The rollout of a new “community eligibility option” for federal school meals programs has gone smoothly, but one of the new option’s major advantages—the elimination of family income-eligibility surveys—has generated difficulties for other federal and state education programs in states participating so far.
Historically, the ready availability of free- and reduced-price lunch counts has made such data a favorite tool for allocating poverty-targeted federal aid among schools, as well as for disaggregating achievement of low-income students for accountability purposes. In fact, some states use school lunch data in their own education funding formulas.
Under the new option, being used in 10 states and the District of Columbia so far, schools are barred from collecting income-survey forms in conjunction with the meals program. That’s proved troubling for the federal Title I program, which directs money to low-income schools to provide additional services for low-achieving students.

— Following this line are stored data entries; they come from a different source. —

{"formula": "the Ti adatom on Al-terminated D022 Al3Ti(001)", "case": "ideal cut, lowest-energy termination", "xc": "r2SCAN + transition-state theory with r2SCAN vibrations", "remark": "this method missed its lab check on pure metals' adatoms; its lowest form is Ti on Al's site plus Al adatom; uses lower magnetic states in which it wasn't relaxed", "base-10 logarithm of the defect diffusion coefficient (cm²/s) at 300 °C": -16.4, "common logarithm of the surface mass-transport product δD (cm³/s) in stoichiometric material at 100 °C": -54.0, "common logarithm of the surface mass-transport product δD (cm³/s) in stoichiometric material at 300 °C": -38.2, "common logarithm of the surface mass-transport product δD (cm³/s) in stoichiometric material at 400 °C": -33.8}
{"formula": "hydroxylated monoclinic HfO2(-111), with 2.3 terminal OH and 2.3 bridging OH per nm²", "case": "surface O atom (bonded to 3 Hf, and to Hf of the adsorbate; 1.0 Å below the adsorbate-free surface's top heavy atom) beside the adsorbed product of the step (O)2Hf(C5H5)(NMe2)* + H2O → (O)2Hf(C5H5)(OH)* + HNMe2 (earlier: HfCp(NMe2)3 binds at O-H and loses NMe2 as HNMe2, then the grafted group loses NMe2 as HNMe2 to another O-H), coverage 0.76 per nm²", "xc": "HSE06 ΔSCF on r2SCAN+rVV10 geometries", "remark": "its lab check passed, but had no case like this; the product may have lower forms", "O 1s BE (vs. E_vac of the adsorbate-free surface, one-point calibration to experiment) [eV]": 535.40, "O 1s binding energy shift relative to the substrate peak [eV]": 0.21}
{"formula": "TiN(001)/m-HfO₂(010)/TiN(001) (+7.5 O/nm²)", "case": "N atom (bonded to 6 Ti at 2.07 to 2.25 Å; 4.4 Å into the electrode from the electrode's outer plane) in a stack", "xc": "r²SCAN", "remark": "one small model of the interface", "topological (Bader) charge of N in the ground state [e]": -1.81}
{"formula": "ZnTe", "sg": "F-43m", "case": "extrinsic stacking fault on (111)", "xc": "r²SCAN", "remark": "not checked against measurements", "planar fault energy [mJ/m²]": 22.1, "unrelaxed fault energy [mJ/m²]": 22.8}
{"formula": "gaseous BMe2(OH)", "case": "name: hydroxydimethylborane", "xc": "ωB97X-D3(BJ)", "B–C distance (center to ligand) [Å]": 1.576, "B–O interatomic distance [Å]": 1.370, "θ(C–B–C) [deg]": 122, "smallest C–B–O bond angle [deg]": 117, "largest ∠C–B–O [deg]": 121}
{"formula": "the aqueous equilibrium [TaF(OH)4(H2O)] ⇌ [TaF(OH)5]⁻ + H⁺", "xc": "PBE0-D3(BJ)/SMD//B3LYP-D4 with no outer waters and a literature proton hydration energy", "remark": "the same calculation in ωB97M-V/SMD missed its lab check; the method's mean absolute error on like measurements is 4.1 log units", "dissociation constant (pKa, 25 °C)": 6.4}
{"formula": "isolated slab with 5 metal-atom layers built from bulk P21/c Hf₀.₅Zr₀.₅O₂ in the (-111) orientation", "case": "alternating Hf/Zr layers, coverage of 1 NH₃ per 44 Å² surface cell on each side", "xc": "r2SCAN+rVV10", "remark": "not checked against measurements", "layer-averaged bond length for cation layer 1 (layer 1 outermost, both faces averaged) [Å]": 2.132, "layer-averaged bond length for cation layer 2 (layer 1 outermost, both faces averaged) [Å]": 2.135, "layer-averaged bond length for cation layer 3 (layer 1 outermost, both faces averaged) [Å]": 2.135}
{"formula": "Re2Al", "sg": "I4/mmm", "case": "interstitial Re", "xc": "RPBE + transition-state theory with r2SCAN vibrations", "remark": "the same calculation in r2SCAN missed its lab check on diffusion in compounds; a lower path may exist", "log10(D_defect,c / cm² s⁻¹) at 300 °C": -7.8}
{"formula": "monoclinic β-Ga₂O₃ (C2/m) with 4.17% of the Ga atoms replaced by Hf (1.6×10²¹ cm⁻³)", "case": "periodic supercell, dopant charge state q = 0, site next to 6 O, undoped r2SCAN cell parameters, site point group m, SOC not included", "xc": "LAK on r2SCAN geometries", "remark": "not checked against measurements", "calculated host bandgap before doping [eV]": 3.243}
{"formula": "a-InGaZnO₄ (cooled at 3 K/ps) with interstitial O", "case": "peroxide-type site, coordination in charge state 0: O_a (Ga 2.02 Å, In 2.22 Å), O_b (In 2.16 Å, In 2.24 Å), Fermi level: CBM, reference: ½O₂", "xc": "HISS", "remark": "a learned potential made the glass; not checked against measurements, and a related check on crystals missed; one site in one model", "defect formation energy, q = 0 [eV]": 1.26, "defect formation energy, q = -2 [eV]": -1.49}
{"formula": "polar o-HfO₂ co-doped on the cation sublattice with Sc (6.25%) and Ta (6.25%)", "case": "zero external stress, single Hf₂₈Sc₂Ta₂O₆₄ SQS cell, concerted ferroelectric switching via tetragonal geometry", "xc": "r²SCAN", "remark": "not checked against measurements", "polarization reversal barrier [meV per formula unit]": 83.7, "E_reversed − E_initial (dopants fixed in place) [meV per formula unit]": -1.0, "c-axis spontaneous polarization, half the polarization change on switching [μC/cm²]": 52.4}
{"formula": "amorphous Si₃N₄ with surface densities of 4.3 NH₂ and 4.3 NH per nm²", "case": "HfCl4 adsorbed on a full inhibitor layer of 1,2-ethanedithiol (bound by ethanedithiol + NH2* → C2H5S2* + NH3; 3.4 per nm²), less one molecule per cell,, 1.16 nm² of surface per supercell", "xc": "HSE06-D3(BJ)//r2SCAN+rVV10", "remark": "not checked against measurements; one patch of a glass that a learned potential made; the reference layer relaxed to a lower form; the slab has a lower form", "molecular ΔE_ads (negative for binding) [eV]": -1.55}
{"formula": "L12 Al₃Zr", "sg": "Pm-3m", "case": "J ⟂ [100] within the (001) surface plane, single crystal, Fuchs-Sondheimer-type diffuse surfaces with p = 0", "xc": "r2SCAN + a Boltzmann size-effect model", "remark": "not checked against measurements; its bulk resistivity comes from a calculation that missed its lab check", "square-wire resistivity at 295 K and 5 nm linewidth [μΩ·cm]": 29.1, "square-wire resistivity at 295 K and 10 nm linewidth [μΩ·cm]": 19.4, "square-wire resistivity at 295 K and 20 nm linewidth [μΩ·cm]": 14.4}
{"formula": "amorphous In-Zn oxide (In:Zn = 1:3)", "case": "O atom (of a hydroxyl; neighbours Zn at 2.02 Å (which has 4 O), In at 2.23 Å (6 O), In at 2.50 Å (6 O); H at 0.993 Å; 0.99 Å from the defect) at interstitial H (charge +1; as a hydroxyl; nearest metals Zn at 2.1 Å, Zn at 2.4 Å, In at 2.6 Å, In at 2.7 Å and Zn at 2.7 Å)", "xc": "LAK ΔSCF on r2SCAN geometries", "remark": "a learned potential made the glass; includes a lasting rearrangement of the glass; without the cell's charged background, about 0.2 eV higher per unit of positive charge", "EB(O 1s) − ⟨EB(O 1s, defect-free film)⟩ [eV]": 1.17}
{"formula": "α-cristobalite SiO2(101) with 4.9 single silanols per nm²", "case": "Ga atom (bonded to 3 F, and to O of the surface) of intact adsorbed GaF3, coverage 0.61 per nm²", "xc": "r2SCAN ΔSCF on r2SCAN+rVV10 geometries", "remark": "not checked against measurements", "XPS chemical shift of Ga 2p3/2 vs. Ga bonded to 3 F in GaF₃(g) [eV]": -2.24, "Ga 2p3/2 initial-state shift vs. Ga bound to 3 F in GaF₃(g) [eV]": -1.23, "final-state contribution to the Ga 2p3/2 core-level shift relative to Ga bonded to 3 F in gas-phase GaF₃ [eV]": -1.01}
{"formula": "gaseous C6H5NHSiH2CH2SiH2CH3", "xc": "ωB97X-D3(BJ)", "magnitude of the dipole moment [D]": 0.35}
{"formula": "the reaction SiH3Cl* → SiH3* + Cl* on Co/Si-terminated CoSi2(110)", "xc": "r2SCAN+rVV10//rev-vdW-DF2", "remark": "the same calculation in rev-vdW-DF2 missed its lab check; it probably has a faster way to split", "activation energy from the adsorbed reactant [eV]": 0.43, "energy of the activated complex relative to the reactant in the gas phase [eV]": -0.08}
{"formula": "amorphous mixed oxide of indium, gallium and zinc in the atomic proportions 1:3:2", "case": "O atom (bonded to 2 Ga and 1 Zn at 1.85 to 1.98 Å) (the higher in coupling of 2 such), sample 1, generated by quenching, no defect introduced", "xc": "HSE06 on r2SCAN geometries", "remark": "such values missed their lab check; a learned potential made the glass", "¹⁷O quadrupolar coupling constant C_Q [MHz]": 5.13}
{"formula": "a-SiOC (9 at.% C, H-free, Si₄₂C₁₀O₆₄ supercell)", "case": "one Ne atom", "xc": "PBE0-D3(BJ) on r2SCAN+rVV10 geometries", "remark": "not checked against measurements; the glass is a bond-switching model; in some cells the top is approximate, as no saddle converged", "median permeation activation energy EP (5 cells, maximum along the most favorable pathway through the glass, measured from the free gas) [eV]": 0.25, "overall diffusion barrier along the optimal minimum-energy path (MEP) through the glass, referenced to the lowest-energy site (5-cell median) [eV]": 0.34}
{"formula": "zinc blende GaAs", "sg": "F-43m", "case": "arsenic-site hydrogen, defect charge -2, off-center H resembling an interstitial next to a vacancy, scattering by free carriers excluded, 1e20 defects per cm³", "xc": "HSE06 (partly with r2SCAN force constants) + T-matrix and Boltzmann transport", "remark": "the same calculation in r2SCAN missed its lab check on dopants that give free carriers; the defect's scattering is probably a little low; from a small supercell, whose images affect the defect strongly; rough, as an atom is too loosely held to be harmonic", "defect contribution to the mean phonon scattering rate at 0.5 THz [ns⁻¹]": 69, "defect contribution to the mean phonon scattering rate at 1 THz [ns⁻¹]": 29, "defect contribution to the mean phonon scattering rate at 1.5 THz [ns⁻¹]": 76, "defect contribution to the mean phonon scattering rate at 2 THz [ns⁻¹]": 100, "defect contribution to the mean phonon scattering rate at 3 THz [ns⁻¹]": 110, "defect contribution to the mean phonon scattering rate at 4 THz [ns⁻¹]": 130}
{"formula": "antipolar orthorhombic (Pbca) ZrO2 with Sn on 18.8% of the cation sites", "case": "stress-free, one quasi-random Zr26Sn6O64 cell", "xc": "r2SCAN+rVV10", "remark": "not checked against measurements", "min(apc, bpc, cpc) [Å]": 5.026, "second-longest pseudocubic lattice parameter [Å]": 5.078, "long-axis lattice parameter of the pseudocubic cell [Å]": 5.245}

Only ‘Directly Certified’ Children
School lunch data play no part in determining how much Title I funding each district receives, but play a critical role in how districts subdivide their aid among individual schools. Although districts are allowed to use other types of poverty data for that purpose, “it’s next to impossible to get that [data] for a school attendance area within a district,” Montana’s state Title I director, B.J. Granbery, said at a conference of state Title I directors held in Washington this summer.
For more on how USDA rules are affecting school meals, see “Rollout of School Meals Option Popular, Report Says.”
A similar difficulty involves disaggregation of student-achievement data for “economically disadvantaged,” students, a key subgroup that must be tracked for accountability under the No Child Left Behind Act.
In a school participating in the new option, only children who have been “directly certified” as eligible because
they already take part in other federal need-based programs can be identified with certainty as economically disadvantaged.
That provision will result in a mismatch with low-income data derived from traditional school lunch counts in other schools, and it may pose problems for “growth models” that depend on tracking individual students’ achievement by demographic characteristics.
A More Direct Approach
Some states have adopted a more direct approach to obtaining comparable income data: conducting a separate family-income survey divorced from the meals program. For example, in 2012-13, Kentucky and Michigan went that route.
The U.S. Department of Education issued preliminary guidance in 2012 suggesting work-arounds, and it is preparing comprehensive guidance for release later this fall.
At the summer Title I conference, Todd Stephenson, a grants management specialist for the department office that oversees Title I, emphasized that the agency is determined that data issues will not inhibit adoption of the community-eligibility option.
“If there is only thing you take from what I am saying, it is this: We do not want, nor do we think, that Title I should be the reason a school does not select [the option],” he said. “We believe that Title I can work as well with the school lunch program ... as it has previously.”